#### REQUIREMENT 1
According to the text on the baseball playoff schedule, in which two years of the divisional era was there a 163rd game?
#### REQUIREMENT 2
Which cities does the text on the baseball playoff schedule mention by name? List all of them.
#### REQUIREMENT 3
Do these statements agree with the text on the baseball playoff schedule? Answer yes or no for each and quote the words that decide it: (a) Five 163rd games have been played in the 14 years since the switch to the Wild Card format. (b) The two travel days should be eliminated. (c) Under the proposal for the LDS, the 4 seed loses a home game.

#### SELECTED PASSAGE
-- -- --

I think the start of the playoffs was moved back one day to keep the traditional one-day breathing room between the regular season and the playoffs (although the White Sox didn't get that this year), and to keep a rained-out one-game playoff from really wreaking havoc on the postseason schedule.
The new playoff format makes it much more likely that a 163rd game is required. In the divisional era, there were only two such games, in 1978 and 1980, over the course of 25 years. Since the switch to the Wild Card format, there have already been five such games in 14 years (plus three other instances where two teams tied for the division lead, but no playoff was needed because one of those teams ended up as the Wild Card).
From the POV of baseball, which would probably drag the postseason into Thanksgiving if it thought it could get away with it, I can see this argument. But from any other perspective I dunno why you particularly need that day off between the 163rd game and the start of the DS, especially since there's a 50% chance that the team with that 163rd game won't start their DS until Wednesday to begin with. Teams deal with this sort of a schedule all the time in the regular season, and the better the team, the better they'll be able to cope with it. And if a tightened schedule works to the advantage of a team with better pitching depth, or to a team that was good enough to clinch its playoff spot early, I don't see anything particularly wrong with that.
And the truth is also that unless you're flying coast to coast, those two traditional "travel" days aren't necessary for anything other than rainout protection in the first place. Philadelphia and Milwaukee or Boston and St. Petersburg don't really require an off day between cities, unless they're playing a day game after a night game.
I'm not saying to eliminate those two travel days, of course, but the idea that you need a third one for anything other than the dubious goal of mimimizing the number of day games is pure fiction.
2) Create eight four-team divisions.
3) LDS is best-of-7, with a twist: the 4 seed, the division winner with the worst record, loses a home game (to penalize a 79-83 team sneaking into the playoffs by winning a crappy divison).
4) LCS, WS best-of-7, as usual.
5) No off days, except for travel.

-- -- --

#### EXTRACTED INFORMATION
β′-AgZn (Pm-3m) by PBEsol => density of states within about 0.2 eV of the Fermi energy 0.242 states/eV per atom, average v_F 14.11 10⁵ m/s, elastic constant C12 112.8 GPa, elastic constant C44 66.82 GPa; vs measured: C44 54.8 GPa (ultrasonic pulse-echo data of Matsuo 1980)
Al1 Ga2 N3 (P3m1, #156), (0001) plane strained biaxially by +2% by GW (G0W0@LDA) => calculated smallest direct gap 3.391 eV; vs measured: Al1 Ga2 N3 (alloy, P63mc): band gap 4.09 eV (film, photoluminescence peak)
S5 Se5 Sn3 Ti2 (P3m1, #156) by LDA (remark: doubtful: the gap is so narrow that the bands may be crossed or inverted) => calculated smallest direct gap 0.053 eV
Ti3PtSi4 (Pm) by PET-OMat-S (machine-learned potential) (remark: without LO-TO splitting) => ω_max(Γ) 439 cm⁻¹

Calculated properties

According to MACE-MPA-0 (machine-learned potential), Hg$_{3}$Zn$_{3}$S$_{2}$Te$_{4}$ [P3m1, trigonal] has a Voigt–Reuss–Hill shear modulus of 14.47 GPa, a VRH Young's modulus of 38.88 GPa, a second-order elastic constant C$_{11}$ of 59.21 GPa, a second-order elastic constant C$_{12}$ of 36.72 GPa, a second-order elastic constant C$_{13}$ of 26.05 GPa and a second-order elastic constant C$_{33}$ of 78.33 GPa.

-- -- --

#### WRITTEN REPLY 1
1978 and 1980.

#### WRITTEN REPLY 2
Philadelphia, Milwaukee, Boston, St. Petersburg

#### WRITTEN REPLY 3
(a) Yes: "Since the switch to the Wild Card format, there have already been five such games in 14 years"
(b) No: "I'm not saying to eliminate those two travel days"
(c) Yes: "the 4 seed, the division winner with the worst record, loses a home game"